The remarks come on the heels of Trump stating that he’ll be slashing aid to Central America.

“Honduras, Guatemala and El Salvador are doing nothing for the United States but taking our money,” Trump tweeted Friday. “Word is that a new Caravan is forming in Honduras and they are doing nothing about it. We will be cutting off all aid to these 3 countries - taking advantage of U.S. for years!”

“This Week" co-anchor Martha Raddatz asked McAleenan what would happen if aid was cut off, as the President said he’d do.

“Let me go back to Honduras, El Salvador, Guatemala — you have traveled there, you talked about that aid package — if there wasn’t aid going there, if that aid was cut off, what would the result be, more problems?” she asked.
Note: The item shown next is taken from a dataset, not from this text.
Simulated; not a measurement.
{"formula": "Zn3TeS2", "space_group": "Cc", "property": "piezoelectric response", "method": {"name": "r²SCAN, from the Berry phases and stresses of strained cells, the Born charges and the vibrations at Γ, at 0 K", "program": "our DFT code", "known_error": "In our tests of r²SCAN on three crystals like wurtzite, d₃₃ was 2 to 20% from the measured one, and a soft crystal's coefficients, or those whose electrons' and atoms' parts largely cancel, can be much further off."}, "notes": ["The coefficients are the independent ones of one domain, in Voigt's notation, with x along a and y in the plane of a and b. e is for a held strain, and d for a free crystal.", "The values leave out spin–orbit coupling.", "The remaining notes are on the crystal's structure and ground state.", "The gap in r²SCAN is typically 20 to 30% too narrow, by our tests."], "caution": "Some of these results are doubtful; see the notes after them.", "values": {"largest_longitudinal_e_C_per_m2": 0.03, "largest_longitudinal_d_pC_per_N": 0.3, "largest_shear_d_pC_per_N": 0.5, "size_of_hydrostatic_d_pC_per_N": 0.3, "largest_longitudinal_g_mV_m_per_N": 3.4, "largest_thickness_coupling_k2_percent": 0.0, "largest_shear_thickness_coupling_k2_percent": 0.0, "largest_clamped_film_e31f_C_per_m2": 0.02, "largest_harvesting_figure_GPa": 0.0, "e_C_per_m2": {"e11": 0.0, "e12": -0.01, "e13": -0.01, "e15": 0.0, "e24": 0.01, "e26": -0.02, "e31": 0.02, "e32": 0.02, "e33": 0.01, "e35": 0.0}, "d_pC_per_N": {"d11": 0.0, "d12": -0.1, "d13": -0.1, "d15": 0.1, "d24": 0.4, "d26": -0.3, "d31": 0.2, "d32": 0.1, "d33": 0.0, "d35": -0.1}, "elastic_constants_GPa": {"C11": 117, "C12": 45.9, "C13": 36.5, "C22": 117, "C23": 37.5, "C33": 124, "C44": 28.1, "C55": 27.2, "C66": 35.8, "C15": 11.3, "C25": -11.2, "C35": -0.5, "C46": -11.5}}, "structure": {"cell": {"a": 6.892, "b": 11.947, "c": 6.883, "beta": 109.35}, "sites": [["Zn", "4a", 0, 0.0813, 0], ["Zn", "4a", 0.0364, 0.2355, 0.5024], ["Zn", "4a", 0.0448, 0.3992, 0.0326], ["Te", "4a", 0.4021, 0.0859, 0.1348], ["S", "4a", 0.4005, 0.2568, 0.6369], ["S", "4a", 0.4021, 0.4171, 0.1359]], "relaxed_in": "r²SCAN", "starting_structure": "a calculated one from the Alexandria database"}, "ground_state": {"method": "r²SCAN", "program": "our DFT code", "energy_above_hull_meV_per_atom": 42, "magnetic_order": "none"}, "repeats": [{"of": "piezoelectricity", "report": ["VASP relaxed the crystal again, and strained it with its atoms held, for the stress, the forces and the Berry phase in r²SCAN. Its vibrations at Γ and Born charges then give the atoms' shifts and what they add. The electronic permittivity, on which k² and g rest in part, is our DFT code's.", "Piezoelectric stress coefficients, with x along a and y in the plane of a and b: e₁₁ = 0.00, e₁₂ = −0.03, e₁₃ = −0.02, e₁₅ = 0.01, e₂₄ = 0.02, e₂₆ = −0.03, e₃₁ = 0.03, e₃₂ = 0.03, e₃₃ = 0.00 and e₃₅ = 0.00 C/m².", "Elastic constants, with the atoms free and no field: C₁₁ = 122, C₁₂ = 48.5, C₁₃ = 38.5, C₂₂ = 117, C₂₃ = 37.5, C₃₃ = 124, C₄₄ = 28.2, C₅₅ = 27.1, C₆₆ = 35.9, C₁₅ = 10.8, C₂₅ = −11.7, C₃₅ = −0.9 and C₄₆ = −11.6 GPa.", "The longitudinal e is largest in size along (x, y, z) = (−0.49, 0.75, 0.45), at +0.05 C/m². Of that, −0.71 comes from the electrons with the atoms held, and +0.76 from the atoms' shifts.", "A plate's most nearly longitudinal thickness vibration has a coupling k² of under 0.1%, however the plate is cut. A shear thickness vibration's k² is under 0.1% in any cut.", "In a film that its substrate holds in the plane, the transverse coefficient e₃₁,f, which is the charge on its faces for a stretch in the plane, is up to 0.04 C/m² in size, with the film's normal along (x, y, z) = (0.00, 0.00, 1.00). The harvesting figure e₃₁,f²/ε is under 0.1 GPa.", "In size, the largest longitudinal d is 0.5 pC/N, along (x, y, z) = (−0.46, 0.78, 0.43). The largest voltage coefficient g of a plate with electrodes on its faces, which is d over the free crystal's permittivity, both along its normal, is 5.6 mV m/N, along (x, y, z) = (−0.46, 0.78, 0.43). The largest shear coefficient of any cut is 0.8 pC/N in size, with the field along b, and the shear in a plane that contains the field. The hydrostatic coefficient, which is the polarisation that an equal pressure on all sides gives, is 0.4 pC/N in size.", "No total e here reaches 0.1 C/m², and two programs' values can differ by 0.02 C/m², so e and the figures that follow from it are rough.", "The repeat took the electronic permittivity from our DFT code, so it doesn't test that."], "run_times": {"this_calculation": ["The learned potential PET-OMat, finite-difference Hessian to precondition DFT's relaxation (12 atoms): 16 s on 4 vCPUs (AMD EPYC).", "Our DFT code, r²SCAN DFPT Γ-point phonons, permittivity and Born charges with their ground state (12 atoms, 4×4×4 k-mesh, further k-points of its own for the field's response): 1.8 min on 16 vCPUs (AMD EPYC)."]}}], "notes_on_the_results": {"notes": ["The longitudinal e is largest in size along (x, y, z) = (−0.47, 0.72, 0.51), at +0.03 C/m². Of that, −0.67 comes from the electrons with the atoms held, and +0.70 from the atoms' shifts.", "A plate's most nearly longitudinal thickness vibration has a coupling k² of under 0.1%, however the plate is cut. A shear thickness vibration's k² is under 0.1% in any cut.", "In a film that its substrate holds in the plane, the transverse coefficient e₃₁,f, which is the charge on its faces for a stretch in the plane, is up to 0.02 C/m² in size, with the film's normal along (x, y, z) = (0.01, 0.00, 1.00). The harvesting figure e₃₁,f²/ε is under 0.1 GPa.", "In size, the largest longitudinal d is 0.3 pC/N, along (x, y, z) = (−0.44, 0.75, 0.49). The largest voltage coefficient g of a plate with electrodes on its faces, which is d over the free crystal's permittivity, both along its normal, is 3.4 mV m/N, along (x, y, z) = (−0.44, 0.76, 0.48). The largest shear coefficient of any cut is 0.5 pC/N in size, with the field along b, and the shear in a plane that contains the field. The hydrostatic coefficient, which is the polarisation that an equal pressure on all sides gives, is 0.3 pC/N in size.", "No total e here reaches 0.1 C/m², and two programs' values can differ by 0.02 C/m², so e and the figures that follow from it are rough."]}, "run_times": {"this_property": ["Our DFT code, r²SCAN DFPT Γ-point phonons, permittivity and Born charges with their ground state (12 atoms, 4×4×4 k-mesh, further k-points of its own for the field's response): 1.8 min on 16 vCPUs (AMD EPYC).", "Our DFT code, r²SCAN single point with Berry-phase polarisation, 9 runs (12 atoms, 4×4×4 k-mesh): 44 to 68 s each on 4 vCPUs (AMD EPYC), summing to 8.2 min.", "Together these used 62 vCPU-minutes."]}}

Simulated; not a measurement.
{"formula": "Hf8Ni21", "space_group": "P-1", "property": "relaxed structure and formation energy", "method": {"name": "r²SCAN", "program": "dft", "known_error": "On alloys and other crystals with few anions or none in our tests, it missed measured formation enthalpies by 0.05 eV per atom and volumes by 1.5% on average. Its competing phases and elements may have used any of our builds. Put on one zero, their energies agreed within 0.13 meV per atom in nine of ten, but about one magnetic run in fifty ended in another state."}, "notes": ["A learned potential took the relaxation's first steps, and DFT finished it. No distortion of lower symmetry was looked for, except any that an order of spins or orbitals brings, so the crystal may be unstable against one.", "The values with spin–orbit coupling rest on a further run, with no atom moved. All the others leave it out.", "The hull is built from a list of measured and predicted phases of these elements, in the same method. Most of those were relaxed by a learned potential and then loosely by DFT, which in a few left the potential's cell as it was.", "In our tests the cohesive energies of 22 transition metals missed by 0.4 eV per atom on average, and a compound carries its elements' errors in proportion.", "The states at the Fermi level are averaged over about 0.1 eV.", "A label such as Hf1 counts that element's sites, in the structure's order.", "The formation energy is relative to hcp Hf and ferromagnetic fcc Ni.", "Our list of phases has no other structure of this formula, so none was compared."], "structure": {"cell": {"a": 6.365, "b": 7.943, "c": 8.456, "alpha": 75.13, "beta": 68.09, "gamma": 75.27}, "sites": [["Hf", "2i", 0.0695, 0.9044, 0.3148], ["Hf", "2i", 0.2481, 0.437, 0.0341], ["Hf", "2i", 0.2468, 0.56, 0.6081], ["Hf", "2i", 0.4325, 0.9629, 0.7534], ["Ni", "1a", 0, 0, 0], ["Ni", "2i", 0.0983, 0.2814, 0.8466], ["Ni", "2i", 0.0981, 0.7589, 0.8475], ["Ni", "2i", 0.1189, 0.5551, 0.3495], ["Ni", "2i", 0.1363, 0.2123, 0.3432], ["Ni", "2i", 0.2875, 0.8867, 0.5301], ["Ni", "2i", 0.3031, 0.2448, 0.5422], ["Ni", "2i", 0.3163, 0.0986, 0.0369], ["Ni", "2i", 0.318, 0.7437, 0.0482], ["Ni", "2i", 0.4841, 0.7077, 0.2747], ["Ni", "2i", 0.4847, 0.3828, 0.2446]], "relaxed_in": "r²SCAN", "before_relaxation": {"source": "a calculated one from the Materials Project", "space_group": "P-1", "cell": {"a": 6.41, "b": 7.985, "c": 8.528, "alpha": 75.13, "beta": 68.13, "gamma": 75.46}, "sites": [["Hf", "2i", 0.0698, 0.9033, 0.3145], ["Hf", "2i", 0.247, 0.437, 0.0342], ["Hf", "2i", 0.2478, 0.5622, 0.6073], ["Hf", "2i", 0.4312, 0.9634, 0.7547], ["Ni", "1a", 0, 0, 0], ["Ni", "2i", 0.0991, 0.2828, 0.8453], ["Ni", "2i", 0.0986, 0.7584, 0.8471], ["Ni", "2i", 0.1191, 0.5538, 0.3499], ["Ni", "2i", 0.1364, 0.2111, 0.3429], ["Ni", "2i", 0.2869, 0.8906, 0.5287], ["Ni", "2i", 0.3038, 0.2454, 0.5415], ["Ni", "2i", 0.3165, 0.0991, 0.0371], ["Ni", "2i", 0.3192, 0.7427, 0.0487], ["Ni", "2i", 0.4833, 0.7062, 0.2764], ["Ni", "2i", 0.4857, 0.3825, 0.242]]}}, "values": {"formation_energy_eV_per_atom": -0.456, "energy_above_hull_meV_per_atom": 45, "cohesive_energy_eV_per_atom": 5.58, "band_gap_eV": 0.0, "states_at_fermi_level_per_eV_per_atom": 0.64, "unenhanced_sommerfeld_coefficient_mJ_per_K2_per_mol_of_atoms": 1.5, "density_g_per_cm3": 11.71, "volume_Å3_per_atom": 13.01, "magnetic_order": "none", "formation_energy_with_spin_orbit_eV_per_atom": -0.461, "band_gap_with_spin_orbit_eV": 0.0, "states_at_fermi_level_with_spin_orbit_per_eV_per_atom": 0.64, "dimensions_of_bonding": 3, "is_polar": false, "nearest_neighbours_Å": {"Ni–Ni": 2.35, "Hf–Ni": 2.56}, "neighbours": {"Hf1": "12 Ni at 2.57 to 2.85 Å and 4 Hf at 3.32 to 3.55 Å", "Hf2": "12 Ni at 2.61 to 2.88 Å and 4 Hf at 3.28 to 3.48 Å", "Hf3": "12 Ni (10 at 2.56 to 2.76 and 2 at 3.28 to 3.37 Å) and 4 Hf (1 at 3.09, 2 at 3.46 and 1 at 3.48 Å)", "Hf4": "13 Ni at 2.60 to 3.06 Å and 2 Hf at 3.32 and 3.39 Å", "Ni1": "8 Ni at 2.39 to 2.55 Å and 4 Hf (2 at 2.74 and 2 at 2.76 Å) [icosahedron]", "Ni2": "7 Ni at 2.39 to 2.50 Å and 5 Hf at 2.68 to 2.93 Å [icosahedron]", "Ni3": "7 Ni at 2.39 to 2.55 Å and 5 Hf at 2.63 to 2.82 Å [distorted icosahedron]", "Ni4, Ni8 and Ni9": "8 Ni at 2.35 to 2.83 Å and 4 Hf at 2.58 to 2.81 Å", "Ni5": "7 Ni at 2.39 to 2.81 Å and 5 Hf at 2.60 to 2.72 Å", "Ni6": "7 Ni at 2.45 to 2.95 Å and 5 Hf at 2.56 to 2.64 Å", "Ni7": "8 Ni at 2.39 to 2.90 Å and 5 Hf (3 at 2.61 to 2.65 and 2 at 3.06 to 3.28 Å)", "Ni10": "7 Ni at 2.44 to 2.71 Å and 5 Hf at 2.60 to 2.88 Å", "Ni11": "7 Ni at 2.35 to 2.95 Å and 4 Hf at 2.63 to 2.66 Å"}, "lowest_mixture_of_other_formulas": [{"formula": "HfNi3", "space_group": "P6_3/mmc", "share_of_atoms": 0.897, "formation_energy_eV_per_atom": -0.501}, {"formula": "HfNi", "space_group": "Cmcm", "share_of_atoms": 0.103, "formation_energy_eV_per_atom": -0.5, "structure_is_from": "the Materials Project"}], "energy_above_that_mixture_meV_per_atom": 45}, "notes_on_the_results": {"notes": ["The relaxed crystal is itself among the listed phases, one from the Materials Project, and the Materials Project or the COD lists a sample in its space group.", "No lower state came from starting with parallel or opposed spins."]}, "run_times": {"relaxation_and_ground_state": ["The learned potential PET-OMat, first guess at the structure, which DFT may not use (29 atoms): 9 s on 4 vCPUs (AMD EPYC).", "r²SCAN single point, 12 runs: from 23 s (29 atoms, 96 k-points, light settings) to 2.6 min (58 atoms, 48 k-points, spin-polarised, light settings) on 16 vCPUs (AMD EPYC), summing to 16 min.", "r²SCAN relaxation (29 atoms, 120 k-points, 5 steps): 94 s on 16 vCPUs (AMD EPYC).", "r²SCAN single point with band energies (29 atoms, 140 k-points, bands at 357 k-points): 1.7 min on 16 vCPUs (AMD EPYC).", "r²SCAN single point with density of states (29 atoms, 60 k-points, 480-point k-mesh for the density of states): 61 s on 16 vCPUs (AMD EPYC).", "r²SCAN+SOC single point with density of states (29 atoms, 60 k-points, 480-point k-mesh for the density of states): 6.8 min on 16 vCPUs (AMD EPYC).", "Together these used 7.2 vCPU-hours."]}}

“The need is for an accountable partner on the part of the Guatemalan, Honduran and El Savadorian governments,” McAleenan said. “When we work together, with well-targeted programs and really targeting them at areas where we’re seeing migration like the Western Highlands of Guatemala where there’s a real poverty and hunger crisis — it’s one of the most food insecure regions in the hemisphere, huge rates of malnutrition.”

He added that the U.S. has “great programs there” to help relieve poverty and hunger, “but we need the government to step in and join us in that effort.”

McAleenan has been commissioner of Customs and Border Protection since January of 2017. Trump nominated him to permanently take the role in May of 2017, and his nomination was confirmed last March.